Shakespeare & Company, which Packer co-founded in 1978, made the announcement Saturday on its Facebook page.
 
"It is with profound sadness that we announce the passing of Tina Packer, Shakespeare & Company's founding artistic director and acclaimed director, actor, writer, and teacher," the company said on its post and in a press release. 
 
Packer, who retired a the theater company's artistic director in 2009, had directed all of Shakespeare's plays, some several times, acted in eight of them, and taught the whole canon at more than 30 colleges, including Harvard. She continued to direct, teach, and advocate for the company until her passing.
 
At Columbia University, she taught in the master of business administration program for four years, resulting in the publication of "Power Plays: Shakespeare's Lessons in Leadership and Management with Deming Professor John Whitney" for Simon and Schuster.

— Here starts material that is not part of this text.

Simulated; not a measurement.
{"formula": "Rh5Ir", "space_group": "C2/m", "property": "optical response and colour of a metal", "method": {"name": "r²SCAN", "program": "dft", "known_error": "In our tests on 21 metals, its reflectance near 633 nm missed the measured one by 4 percentage points in the median, but by 19 to 28 in copper, TiN and AuAl₂, and in an earlier test by 38 in VN."}, "notes": ["The spectrum is that of independent particles, without local fields or spin–orbit coupling. The free electrons' damping isn't calculated, but taken as 0.1 eV. The transitions between bands are smeared by 0.1 eV, and their lifetimes, which would smooth peaks and dips, are left out.", "A reflectance is a flat surface's at normal incidence, and the colour is that of its mirror reflection in daylight. They and ε are means over polarisations. The film is free-standing and has that mean ε, and the sunlight is AM1.5G. The sphere is far smaller than the wavelength, and a value for a range is a mean over photon energy. The dip is the lowest clear local minimum from 390 to 750 nm, and its place is only rough.", "The lowest plasmon is taken as the first energy at which ε₁ rises through zero with an ε₂ under 2, or under 5 if that zero is sharp. The strongest peak of energy loss can lie far higher. Over 8 eV ε₁ often grazes zero, so the plasmon can be many eV wide, and another zero could have counted. Its energy hasn't been tested against measurement."], "values": {"unscreened_plasma_energy_of_free_electrons_eV": 8.67, "least_unscreened_plasma_energy_over_polarisations_eV": 8.5, "polarisation_of_plasmon_and_onset": "none, as they are those of the mean ε", "lowest_plasmon_eV": 9.09, "interband_onset_eV": null, "reflectance_percent": {"450 nm": 77, "550 nm": 82, "633 nm": 82, "650 nm": 82}, "permittivity_at_633_nm": {"ε1": -38, "ε2": 36}, "dip_in_reflectance": {"wavelength_nm": 390, "reflectance_percent": 73}, "interband_ε2": {"0.5 eV": 125, "0.75 eV": 72, "1 eV": 58, "1.25 eV": 53, "1.5 eV": 50, "2 eV": 33, "3 eV": 16, "5 eV": 3.9}, "plasmonic_quality_−ε1/ε2_at_633_nm": 1.1, "colour_CIELAB": {"L*": 92, "a*": -1, "b*": 3, "C*": 3}, "sunlight_absorbed_by_an_opaque_piece_percent": 17, "daylight_through_a_10_nm_film_percent": 9, "width_of_hyperbolic_range_eV": 0.0, "absorption_of_a_small_sphere_in_water_um2_per_um3": {"400 to 700 nm": 6.3, "700 to 1350 nm": 1.5}, "mean_interband_ε2_from_800_to_2500_nm": 65}, "structure": {"cell": {"a": 8.513, "b": 3.806, "c": 5.383, "beta": 108.44}, "sites": [["Rh", "2a", 0, 0, 0], ["Rh", "4i", 0.3332, 0, 0.6658], ["Rh", "4i", 0.3353, 0, 0.1683], ["Ir", "2c", 0, 0, 0.5]], "relaxed_in": "r²SCAN", "starting_structure": "a calculated one from the Alexandria database"}, "ground_state": {"method": "r²SCAN", "program": "dft", "energy_above_hull_meV_per_atom": 2, "magnetic_order": "none"}, "notes_on_the_results": {"notes": ["The free electrons' plasma energy is 8.67 eV (8.9 at 16° from c, 8.6 at 34° from a and 8.5 along b). With the transitions between bands, the lowest plasmon lies at 9.09 eV, where the mean ε₁ rises through zero and ε₂, with the free electrons' part, is 1.5.", "The mean ε₂ of the transitions between bands is already over 1 at 0.3 eV, the lowest energy that is looked at, so no onset is given. A clear window, in which it stays under 1 just above the plasmon, is looked for only where the plasmon lies under 5 eV.", "The absorption of a small sphere of it in water has no strong, clear peak between 0.5 and 5 eV, but rises to 79 μm² per μm³ by 5 eV. The sphere's plasmon needs ε₁ near −3.5 and a small ε₂."]}, "run_times": {"this_property": ["r²SCAN single point with independent-particle optics (6 atoms, 784 k-points, 111 bands, k·p interpolation between the k-points): 3.1 min on 4 vCPUs (AMD EPYC)."]}}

For Scholastic, she wrote "Tales from Shakespeare," a children's book and recipient of the Parent's Gold Medal Award. 
 
Most recently her book "Women of Will" was published by Knopf and she had been performing "Women of Will" with Nigel Gore, in New York, Mexico, England, The Hague, China, and across the United States. She's the recipient of numerous awards and honorary degrees, including the Commonwealth Award.
 
"Our hearts are heavy with the passing of Tina Packer, a fiery force of nature with an indomitable spirit," said Artistic Director Allyn Burrows. "Tina affected everyone she encountered with her warmth, generosity, wit, and insatiable curiosity. She delighted in people's stories, and reached into their hearts with tender humanity. The world was her stage, and she furthered the Berkshires as a destination for the imagination.